From: Stevan Harnad <harnad_at_ecs.soton.ac.uk>
Date: Wed, 5 Nov 2003 16:13:10 +0000

Dear Katie Mantell:

As you requested, I have transmitted widely your announcement about
SciDevNet's coverage of open access:
http://www.scidev.net/ms/open_access/

As you also ask for my comments, Here they are:

(1) The SciDevNet's coverage is very helpful and welcome, but at the
moment it is *extremely* lop-sided, covering only one of the two roads
to open access -- open-access journal publication -- but not the other
road: open-access self-archiving of toll-access journal publications:
http://www.nature.com/nature/debates/e-access/Articles/harnad.html

(2) You do cite the Budapest Open Access Initiative (BOAI) but you do
not note that the BOAI consists of *two* open-access strategies, of
which the second (BOAI-2) is open-access journal publication but the
first (BOAI-1) is open-access self-archiving:
http://www.soros.org/openaccess/read.shtml

(3) This is an important omission, because in actual numbers, open-access
self-archiving is generating far more open access articles per year than
open-access journal-publishing, and open-access via this road is also
able to grow much sooner and faster. In fact, in all likelihood, the
"green" road of open-access self-archiving is itself also the surest
way to reach the "golden" road of open-access journal-publishing!

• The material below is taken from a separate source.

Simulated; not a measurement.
{"formula": "SrCdAsI", "space_group": "R-3m", "property": "Bader charges", "method": {"name": "r²SCAN+rVV10, with Bader's analysis of the density", "program": "our DFT code", "known_error": "In our tests on over 100 crystals, our DFT code's and VASP's mean charges of an element differed by 0.01 e in the median, and by about 0.3 e at most, in perchlorates, where our DFT code's match a calculation with all the electrons."}, "notes": ["A Bader charge is not an oxidation state: in a salt it's usually smaller, and in an alloy it also counts how the atoms share the space.", "Our own script averages the atoms' charges, and gives any maximum of the density on a bond between two like atoms of a non-metal or metalloid to those atoms.", "The values leave out spin–orbit coupling.", "The remaining notes are on the crystal's structure and ground state.", "With spin–orbit coupling a gap in r²SCAN+rVV10 is usually too narrow, so it needn't be nearer the real one than the gap without."], "caution": "The crystal's structure or ground state is in some doubt; see the notes after the results.", "values": {"mean_charges_e": {"Sr": 1.48, "Cd": 0.49, "As": -1.22, "I": -0.76}, "mean_basin_volumes_Å3": {"Sr": 19.7, "Cd": 22.2, "As": 33.0, "I": 53.2}}, "structure": {"cell": {"a": 4.51, "c": 43.893}, "sites": [["Sr", "6c", 0, 0, 0.0838], ["Cd", "6c", 0, 0, 0.3111], ["As", "6c", 0, 0, 0.3751], ["I", "6c", 0, 0, 0.2056]], "relaxed_in": "r²SCAN+rVV10", "starting_structure": "a calculated one from the Alexandria database"}, "ground_state": {"method": "r²SCAN+rVV10", "program": "our DFT code", "energy_above_hull_meV_per_atom": 18, "magnetic_order": "none"}, "notes_on_the_results": {"notes": ["The remaining notes are on the crystal's structure and ground state.", "At its size, the gap in r²SCAN+rVV10 is typically 20 to 40% too narrow, by our tests, and can be under half the real one."]}, "run_times": {"this_property": ["Our DFT code, r²SCAN+rVV10 single point with Bader charges (8 atoms, 169 k-points): 40 s on 4 vCPUs (Intel Xeon)."]}}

http://www.ecs.soton.ac.uk/~harnad/Temp/self-archiving_files/Slide0026.gif
http://www.ecs.soton.ac.uk/~harnad/Temp/self-archiving_files/Slide0021.gif
http://www.ecs.soton.ac.uk/~harnad/Temp/self-archiving_files/Slide0024.gif
http://www.ecs.soton.ac.uk/~harnad/Temp/self-archiving_files/Slide0028.gif
http://www.ecs.soton.ac.uk/~harnad/Temp/self-archiving_files/Slide0022.gif
http://www.ecs.soton.ac.uk/~harnad/Temp/self-archiving_files/Slide0030.gif

Complete series:
http://www.ecs.soton.ac.uk/~harnad/Temp/self-archiving.htm
or
http://www.ecs.soton.ac.uk/~harnad/Temp/self-archiving.ppt

(4) This is why it is so important not to represent "open-access" as
merely being synonymous with "open-access-publishing"!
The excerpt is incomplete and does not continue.